The Securities and Exchange Board of India (Sebi) has mooted ways to bring down the time taken for completion of delisting process. Besides, the watchdog has proposed measures to make price discovery more broad-based to ensure that minority shareholders' interests are taken care of.

Mooting a significant change, Sebi has proposed that a delisting offer could be deemed successful if the holding of the promoter (or acquirer) reaches 90 per cent post offer.

Under current norms, a delisting offer shall be deemed to be successful if post offer, the shareholding of the promoter reaches 90 per cent or 50 per cent shares of the total offer size is purchased.

"... if there is no requirement of prior approval of the shareholders by special resolution and in-principle approval from stock exchange, it would considerably reduce the timeline to complete delisting process," Sebi said.

Currently, a delisting process takes about 137 days for completion. As per the discussion paper, the whole process could be completed in about 64 days from the day company informs exchanges or convenes a board meeting in this regard.

"Approval of the shareholders would in any case be evident through their participation or otherwise in the RBB process. Thus, this step may be discontinued.

"... as regards the existing requirement of obtaining in-principle approval from stock exchange(s), the same may no longer be necessary as only compliant companies are proposed to be eligible for delisting," the discussion paper noted.

To ensure that minority shareholders are adequately compensated, Sebi has proposed changes to existing price discovery mechanism for delisting process.

The Reverse Book Building (RBB) process could be modified by providing due weightage to "collective expectations of minority shareholders who individually may be holding a smaller number of shares".

Apart from suggesting fixed price mechanism for delisting, Sebi has also said that there could be a "counter offer" process whereby the acquirer is given an option to make a counter offer to public shareholders instead of rejecting the discovered price.

"Minority shareholders' interest in the delisting process may be better served if there are sufficient safeguards built in the process so that the exit price is fair, transparent and not detrimental to the investors' interest," it said.

The discussion paper titled 'Review of Delisting Regulations' would be open for public comments till May 30.
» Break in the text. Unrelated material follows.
the glass; without the cell's charged background, about 0.2 eV higher per unit of positive charge; with the core hole its sign may differ) has an In 1s binding energy shift in the initial-state approximation, relative to the In mean in the pristine film of 0.06 eV and an initial-state indium 1s core-electron binding energy minus that of the same atom without the defect of 0.12 eV. r2SCAN predicts that an In atom (bonded to 6 O; 3.42 Å from the defect) at an O vacancy holding one H (charge -1; as H on metal; the missing O was bonded to 2 In and 1 Ga; nearest metals Ga at 1.9 Å, In at 2.2 Å, In at 2.5 Å, In at 3.5 Å and In at 3.7 Å) in amorphous phase of In-Ga-Zn-O with 3:1:1 cation stoichiometry (remark: not checked against measurements; a learned potential made the glass; it may ionize in a larger cell; metals trap two of the electrons, and in HSE06 such forms are almost never as stable as charge +1; without the cell's charged background, about 0.2 eV higher per unit of positive charge; with the core hole its sign may differ) has an In 1s binding energy shift in the initial-state approximation, relative to the In mean in the pristine film of -0.07 eV and an initial-state indium 1s core-electron binding energy minus that of the same atom without the defect of -0.24 eV. r2SCAN gives an In atom (neighbours O at 2.14, 2.16, 2.17, 2.25, 2.25 and 2.29 Å; nearest metal In at 3.08 Å; 2.72 Å from the defect) at interstitial H (charge +1; as a hydroxyl; nearest metals In at 2.6 Å, In at 2.7 Å, In at 2.7 Å, In at 2.8 Å and In at 3.0 Å) in amorphous indium-zinc oxide (5:1 In:Zn) (remark: not checked against measurements; a learned potential made the glass; without the cell's charged background, about 0.2 eV higher per unit of positive charge; with the core hole its sign may differ) an In 1s binding energy shift in the initial-state approximation, relative to the In mean in the pristine film of 0.35 eV and an initial-state indium 1s core-electron binding energy minus that of the same atom without the defect of 0.33 eV.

To make sure substantial participation of retail investors in delisting offers, Sebi has suggested that they can be allowed to bid at the cut-off price similar to an IPO process.

"The cut-off price may be determined via RBB (Reverse Book Building) or any other suitable formula. This may provide an option to those retail shareholders who find it difficult to comprehend the RBB process," it said.
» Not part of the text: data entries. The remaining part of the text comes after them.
Task: estimate the MACE-MPA-0 (machine-learned potential) result for YAgOSe (space group P4/nmm).
Answer: elastic constant C44 11.21 GPa, Poisson's ratio (Hill average) 0.332, longitudinal speed of sound in a polycrystal 3.833 km/s, transverse speed of sound in a polycrystal 1.922 km/s and elastic Debye temperature 241.0 K

Task: estimate the PET-OMat-S (machine-learned potential) result for ordered LiBa0.5Ca0.5As (space group P-3m1).
Answer: elastic constant C44 31.34 GPa, Poisson's ratio (Hill average) 0.206, longitudinal speed of sound in a polycrystal 4.489 km/s, transverse speed of sound in a polycrystal 2.730 km/s and elastic Debye temperature 311.6 K

Q: What does PET-OMAD-S (machine-learned potential) give for Sc2Te3 (space group R-3c)?
A: The elastic constant C44 is 31.42 GPa, the highest zone-centre vibration of the computed cell is 264.0 cm⁻¹, the Poisson's ratio (Hill average) is 0.276, the longitudinal speed of sound in a polycrystal is 3.818 km/s, the transverse speed of sound in a polycrystal is 2.124 km/s and the elastic Debye temperature is 228.5 K.

Task: estimate the PET-OMat-S (machine-learned potential) result for NaInS2 (space group P-3m1).
Answer: elastic constant C44 16.11 GPa, Poisson's ratio (Hill average) 0.270, longitudinal speed of sound in a polycrystal 4.452 km/s, transverse speed of sound in a polycrystal 2.501 km/s and elastic Debye temperature 296.7 K

Task: estimate the PET-MAD-S 1.6 (machine-learned potential) result for Ba2In (space group I4/mcm).
Answer: elastic constant C44 9.53 GPa, Poisson's ratio (Hill average) 0.256, longitudinal speed of sound in a polycrystal 2.469 km/s, transverse speed of sound in a polycrystal 1.413 km/s and elastic Debye temperature 128.7 K

Q: What does GFN1-xTB (tight binding) give for In4P3Sb (space group I-42m)?
A: The elastic constant C44 is 23.00 GPa, the Poisson's ratio (Hill average) is 0.367, the Vickers hardness (empirical estimate) is 2.772 GPa, the longitudinal speed of sound in a polycrystal is 4.195 km/s, the transverse speed of sound in a polycrystal is 1.921 km/s and the elastic Debye temperature is 212.0 K.

Task: estimate the PET-OMat-S+D3(BJ) (machine-learned potential) result for AgHg2GaSe4 (space group I-42m).
Answer: elastic constant C44 20.83 GPa, Poisson's ratio (Hill average) 0.376, longitudinal speed of sound in a polycrystal 3.210 km/s, transverse speed of sound in a polycrystal 1.433 km/s and elastic Debye temperature 160.3 K

Q: What does PET-OMat-S (machine-learned potential) give for LaRhGe (space group P-6m2)?
A: The elastic constant C44 is 10.10 GPa and the Poisson's ratio (Hill average) is 0.457.

Task: estimate the PET-OMat-S (machine-learned potential) result for ordered In0.125Ga0.5Al0.375N (space group R3m).
Answer: elastic constant C44 88.02 GPa, Poisson's ratio (Hill average) 0.245, Vickers hardness (empirical estimate) 15.41 GPa, longitudinal speed of sound in a polycrystal 7.663 km/s, transverse speed of sound in a polycrystal 4.453 km/s and elastic Debye temperature 645.5 K

Q: What does optB88-vdW give for Li2ZnBr4 (lithium zinc bromide) (space group I-4)?
A: The elastic constant C44 is 11.46 GPa, the highest zone-centre vibration of the computed cell is 342.8 cm⁻¹, the Poisson's ratio (Hill average) is 0.312, the longitudinal speed of sound in a polycrystal is 2.853 km/s, the transverse speed of sound in a polycrystal is 1.490 km/s and the elastic Debye temperature is 166.2 K.

Task: estimate the PET-MAD-S 1.6 (machine-learned potential) result for TiRuCu (space group I4mm).
Answer: elastic constant C44 73.01 GPa, Poisson's ratio (Hill average) 0.314, longitudinal speed of sound in a polycrystal 5.425 km/s, transverse speed of sound in a polycrystal 2.828 km/s and elastic Debye temperature 393.4 K

Q: What does SevenNet-l3i5 (machine-learned potential) give for Ti2NiSi (space group P4/mmm)?
A: The elastic constant C44 is 97.74 GPa, the Poisson's ratio (Hill average) is 0.347, the longitudinal speed of sound in a polycrystal is 6.416 km/s, the transverse speed of sound in a polycrystal is 3.104 km/s and the elastic Debye temperature is 433.0 K.

Q: What does r²SCAN give for Cu3Co4Ge2 (space group P-3m1) (remark: doubtful)?
A: The elastic constant C44 is 58.50 GPa, the Poisson's ratio (Hill average) is 0.331, the longitudinal speed of sound in a polycrystal is 5.342 km/s, the transverse speed of sound in a polycrystal is 2.684 km/s and the elastic Debye temperature is 397.4 K.

Task: estimate the PET-MAD-S 1.6 (machine-learned potential) result for ordered Ga0.5Al0.5As0.5Sb0.5 (space group P3m1).
Answer: elastic constant C44 31.49 GPa, Poisson's ratio (Hill average) 0.251, Vickers hardness (empirical estimate) 5.247 GPa, longitudinal speed of sound in a polycrystal 4.719 km/s, transverse speed of sound in a polycrystal 2.720 km/s and elastic Debye temperature 303.8 K

Task: estimate the PET-MAD-S 1.6 (machine-learned potential) result for WRuAl (space group I4mm).
Answer: elastic constant C44 148.2 GPa, Poisson's ratio (Hill average) 0.271, longitudinal speed of sound in a polycrystal 5.314 km/s, transverse speed of sound in a polycrystal 2.978 km/s and elastic Debye temperature 407.0 K

Q: What does HSE give for MgHfIrTl (space group F-43m)?
A: The elastic constant C44 is 85.77 GPa and the Poisson's ratio (Hill average) is 0.385.

Task: estimate the MACE-MPA-0 (machine-learned potential) result for Li2GaVO4 (space group I-4).
Answer: elastic constant C44 57.29 GPa, Poisson's ratio (Hill average) 0.304, longitudinal speed of sound in a polycrystal 5.971 km/s, transverse speed of sound in a polycrystal 3.167 km/s and elastic Debye temperature 465.8 K

Task: estimate the PET-OMat-S (machine-learned potential) result for TiWMo2Si8 (space group P4/mmm).
Answer: elastic constant C44 164.5 GPa, Poisson's ratio (Hill average) 0.196, longitudinal speed of sound in a polycrystal 7.539 km/s, transverse speed of sound in a polycrystal 4.637 km/s and elastic Debye temperature 635.8 K

Q: What does GGA-PBEsol give for ordered GaP0.5As0.25Sb0.25 (space group P3m1)?
A: The elastic constant C44 is 33.06 GPa, the Poisson's ratio (Hill average) is 0.260, the Vickers hardness (empirical estimate) is 5.830 GPa, the longitudinal speed of sound in a polycrystal is 4.927 km/s, the transverse speed of sound in a polycrystal is 2.805 km/s and the elastic Debye temperature is 327.7 K.

Q: What does vdW-DF-C09 give for Cd2Si (space group Fm-3m)?
A: The elastic constant C44 is 18.63 GPa, the Poisson's ratio (Hill average) is 0.375, the longitudinal speed of sound in a polycrystal is 3.751 km/s, the transverse speed of sound in a polycrystal is 1.679 km/s and the elastic Debye temperature is 201.8 K.

Task: estimate the PET-OMAD-S (machine-learned potential) result for CaRhSiN (space group P4/nmm).
Answer: elastic constant C44 63.81 GPa, Poisson's ratio (Hill average) 0.277, longitudinal speed of sound in a polycrystal 6.372 km/s, transverse speed of sound in a polycrystal 3.537 km/s and elastic Debye temperature 472.1 K

Task: estimate the PET-OMAD-S (machine-learned potential) result for Sr2CaS3 (space group P-3m1).
Answer: elastic constant C44 42.96 GPa, Poisson's ratio (Hill average) 0.242, longitudinal speed of sound in a polycrystal 5.406 km/s, transverse speed of sound in a polycrystal 3.153 km/s and elastic Debye temperature 355.5 K

Q: What does GGA-PBEsol give for WPtAgAl (space group F-43m)?
A: The elastic constant C44 is 80.17 GPa, the Poisson's ratio (Hill average) is 0.390, the longitudinal speed of sound in a polycrystal is 4.396 km/s, the transverse speed of sound in a polycrystal is 1.870 km/s and the elastic Debye temperature is 254.0 K.

Q: What does GGA-PBEsol give for Cs2AgF5 (space group P4/mmm) (remark: doubtful: it relaxed to a cell whose proportions differ from the given one's by over 8%)?
A: The elastic constant C44 is 8.39 GPa, the Poisson's ratio (Hill average) is 0.312, the longitudinal speed of sound in a polycrystal is 2.579 km/s, the transverse speed of sound in a polycrystal is 1.349 km/s and the elastic Debye temperature is 160.3 K.

Q: What does SevenNet-0 (machine-learned potential) give for CaSnSeO6 (space group P312)?
A: The elastic constant C44 is 35.55 GPa, the Poisson's ratio (Hill average) is 0.300, the longitudinal speed of sound in a polycrystal is 5.784 km/s, the transverse speed of sound in a polycrystal is 3.090 km/s and the elastic Debye temperature is 435.0 K.

Q: What does GGA-PBEsol give for Zn2RhCu (space group P4mm)?
A: The elastic constant C44 is 84.88 GPa, the Drude plasma energy (mean over directions) is 5.511 eV, the Drude plasma energy (in the basal plane) is 5.523 eV, the Drude plasma energy (along c) is 5.488 eV, the resistivity times mean free path, ρλ (mean over directions) is 10.68 10⁻¹⁶ Ω m² and the resistivity times mean free path, ρλ (in the basal plane) is 10.38 10⁻¹⁶ Ω m².

Q: What does GGA-PBEsol give for ordered CsCd0.5Hg0.5Sb (space group P-6m2)?
A: The elastic constant C44 is 9.92 GPa, the Poisson's ratio (Hill average) is 0.252, the longitudinal speed of sound in a polycrystal is 2.676 km/s, the transverse speed of sound in a polycrystal is 1.542 km/s and the elastic Debye temperature is 149.9 K.

Task: estimate the PET-MAD-S 1.6 (machine-learned potential) result for Al2TeSe4 (space group I4/m).
Answer: elastic constant C44 19.66 GPa, Poisson's ratio (Hill average) 0.152, longitudinal speed of sound in a polycrystal 3.391 km/s, transverse speed of sound in a polycrystal 2.171 km/s and elastic Debye temperature 236.9 K

Q: What does MACE-MPA-0 (machine-learned potential) give for InGaSe3 (space group P63/mmc)?
A: The elastic constant C44 is 19.32 GPa and the Poisson's ratio (Hill average) is 0.411.

Q: What does HSEsol give for NaLiCuPS4 (space group I-4)?
A: The elastic constant C44 is 27.12 GPa, the highest zone-centre vibration of the computed cell is 556.9 cm⁻¹, the Poisson's ratio (Hill average) is 0.332, the longitudinal speed of sound in a polycrystal is 4.879 km/s, the transverse speed of sound in a polycrystal is 2.446 km/s and the elastic Debye temperature is 305.2 K.

Q: What does PET-OMat-S (machine-learned potential) give for SrCa2Zn2Ga2 (space group R-3m)?
A: The elastic constant C44 is 22.32 GPa, the Poisson's ratio (Hill average) is 0.211, the longitudinal speed of sound in a polycrystal is 3.897 km/s, the transverse speed of sound in a polycrystal is 2.359 km/s and the elastic Debye temperature is 261.6 K.

Q: What does MACE-MPA-0 (machine-learned potential) give for Ta2PtAl3 (space group R-3m)?
A: The elastic constant C44 is 96.50 GPa, the Poisson's ratio (Hill average) is 0.293, the longitudinal speed of sound in a polycrystal is 5.477 km/s, the transverse speed of sound in a polycrystal is 2.962 km/s and the elastic Debye temperature is 395.0 K.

According to Sebi, there might not be a need to have two different thresholds for a delisting offer to be successful since large number of listed companies have complied with the minimum shareholding norms.

"In view of the same, for a delisting offer to be considered successful, the shareholding of the promoter/ acquirer post-offer should reach ninety per cent of the total issued share capital, in line with internationally accepted practice," the discussion paper said.

With regard to public sector companies where promoter can hold up to 90 per cent, "it is proposed that the threshold level of buying out at least 50 per cent of the remaining public shareholders shall also remain," it added.

The market watchdog has proposed changes with respect to participation of Depository Receipt (DR) holders in delisting offers.

"... it may be considered to allow DR holders to tender their shares if the beneficiaries of all the DR holders are known," the discussion paper said.

Such a suggestion comes amid concerns over ultimate beneficiary of DR holders issued by companies to overseas investors, as through such instruments promoters might conceal indirect holdings in their own firms.

Since the introduction of Sebi (Delisting of Equity Shares) Regulations, 2009, there are have been about 38 delisting offers till March this year. The regulations were notified on June 10, 2009, superseding Sebi (Delisting of Securities) Guidelines, 2003.